French Museums Will Reopen to the Public This Summer, But Expect a Quiet Season as International Tourism Craters

A staggered schedule of reopenings starts as soon as June 3.

The Louvre Museum in Paris. Photo by Kiran Ridley/Getty Images.
The Louvre Museum in Paris. Photo by Kiran Ridley/Getty Images.

France’s museums are now planning to gradually reopen—with social-distancing restrictions in place—this June and July. The announcement comes after several of the country’s European neighbors, including Germany and Italy, have carefully reopened their own museums in recent weeks.

The Louvre’s annex museum 120 miles north of Paris, Louvre-Lens, will lead the way for France when it reopens its doors on June 3, the Art Newspaper reports.

Following in its footsteps is the Château de Versailles, which will open June 6; Paris’s Musée du Quai Branly on June 9; the Musée d’Orsay on June 23; and both the Centre Pompidou and the Grand Palais on July 1. The Musée Rodin will reopen about a week later.

The last major French museum to roll out its reopening plan is the Louvre—the most visited museum in the world—which is currently scheduled to begin welcoming visitors again on July 6. Chairman Jean-Luc Martinez told the Art Newspaper that it would make 70 percent of the space accessible to the returning public. Signposts will guide traffic in directions that encourage proper social distancing and attendance will be especially limited in the gallery that houses Leonardo’s Mona Lisa.

Masks are required for entry at all museums and visitors are encouraged to book timed tickets online in advance.

Maintaining social distance should be easier this summer, since attendance numbers are expected to plummet with the decline of international tourism, which comprises more than 75 percent of the Louvre’s audience. (Martinez told TAN that the museum has so far refunded 70,000 advance tickets purchased online.)
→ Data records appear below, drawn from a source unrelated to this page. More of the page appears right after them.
Simulation summary

crystal, symmetry, method, result
rhombohedral Ca2Fe2Ni15, R-3m, r2SCAN, Drude plasma frequency 3.45 eV; Fermi velocity v_F (rms) 2.65 ×10⁵ m/s; interconnect figure of merit ρλ 15.5 ×10⁻¹⁶ Ω m²; lowest Drude plasma frequency 3.41 eV; highest plasma frequency ω_p in any direction 3.52 eV; ρλ along the most favorable axis 14.1 ×10⁻¹⁶ Ω m²
Ni4Cu7Zn, P-1, r2SCAN, average QTAIM atomic volume of Ni 11.3 Å³; average QTAIM atomic volume of Cu 11.1 Å³; average QTAIM atomic volume of Zn 10.9 Å³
Simulation summary

At the r²SCAN level, Ba2CuF6 (I4/mmm) shows an incompressibility of 68 GPa.

According to r²SCAN+U, Ag₂FeSbO₆ (P2₁/c) has a ratio of bulk modulus to shear modulus of 2.21, a longitudinal acoustic velocity of 6.07 km/s, a transverse acoustic velocity of 3.22 km/s, a mean acoustic wave velocity of 3.60 km/s, a T_D of 474 K and a κ_L,min of 1.4 W/m·K.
Calculations on an O atom (bonded to 1 In and 2 Ga; 3.01 Å from the defect) at an O vacancy holding one H (charge -1; as H on metal; the missing O was bonded to 1 In, 1 Ga and 2 Zn; nearest metals Ga at 1.9 Å, Zn at 2.4 Å, Zn at 2.5 Å, In at 2.9 Å and Ga at 3.4 Å) in amorphous InGaZnO4 (cooled at 270 K/ps) with HSE06 on r2SCAN geometries (remark: such values missed their lab check; a learned potential made the glass; it may ionize in a larger cell; metals trap two of the electrons, and in HSE06 such forms are almost never as stable as charge +1) yield a quadrupole coupling C_Q of ¹⁷O of 5.26 MHz.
{"compound": "NiAu4Cu2", "space_group": "I4/mmm, #139", "system": "neutral Ni vacancy (V_{Ni}), 28-atom cell", "method": "DFT (r2SCAN)", "mean outward shift of the defect site's first shell of neighbours [Å]": -0.019, "largest shift of a host atom [Å]": 0.056}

Visitors who do make it to the Louvre this summer will be able to see the exhibition “The Advent of the Artist,” which highlights artists’ self-portraits. But its exhibition on German Renaissance artist Albrecht Altdorfer and its blockbuster show on the masters of Italian Renaissance sculpture, “Body and Soul Sculpture in Italy from Donatello to Michelangelo,” have both been delayed.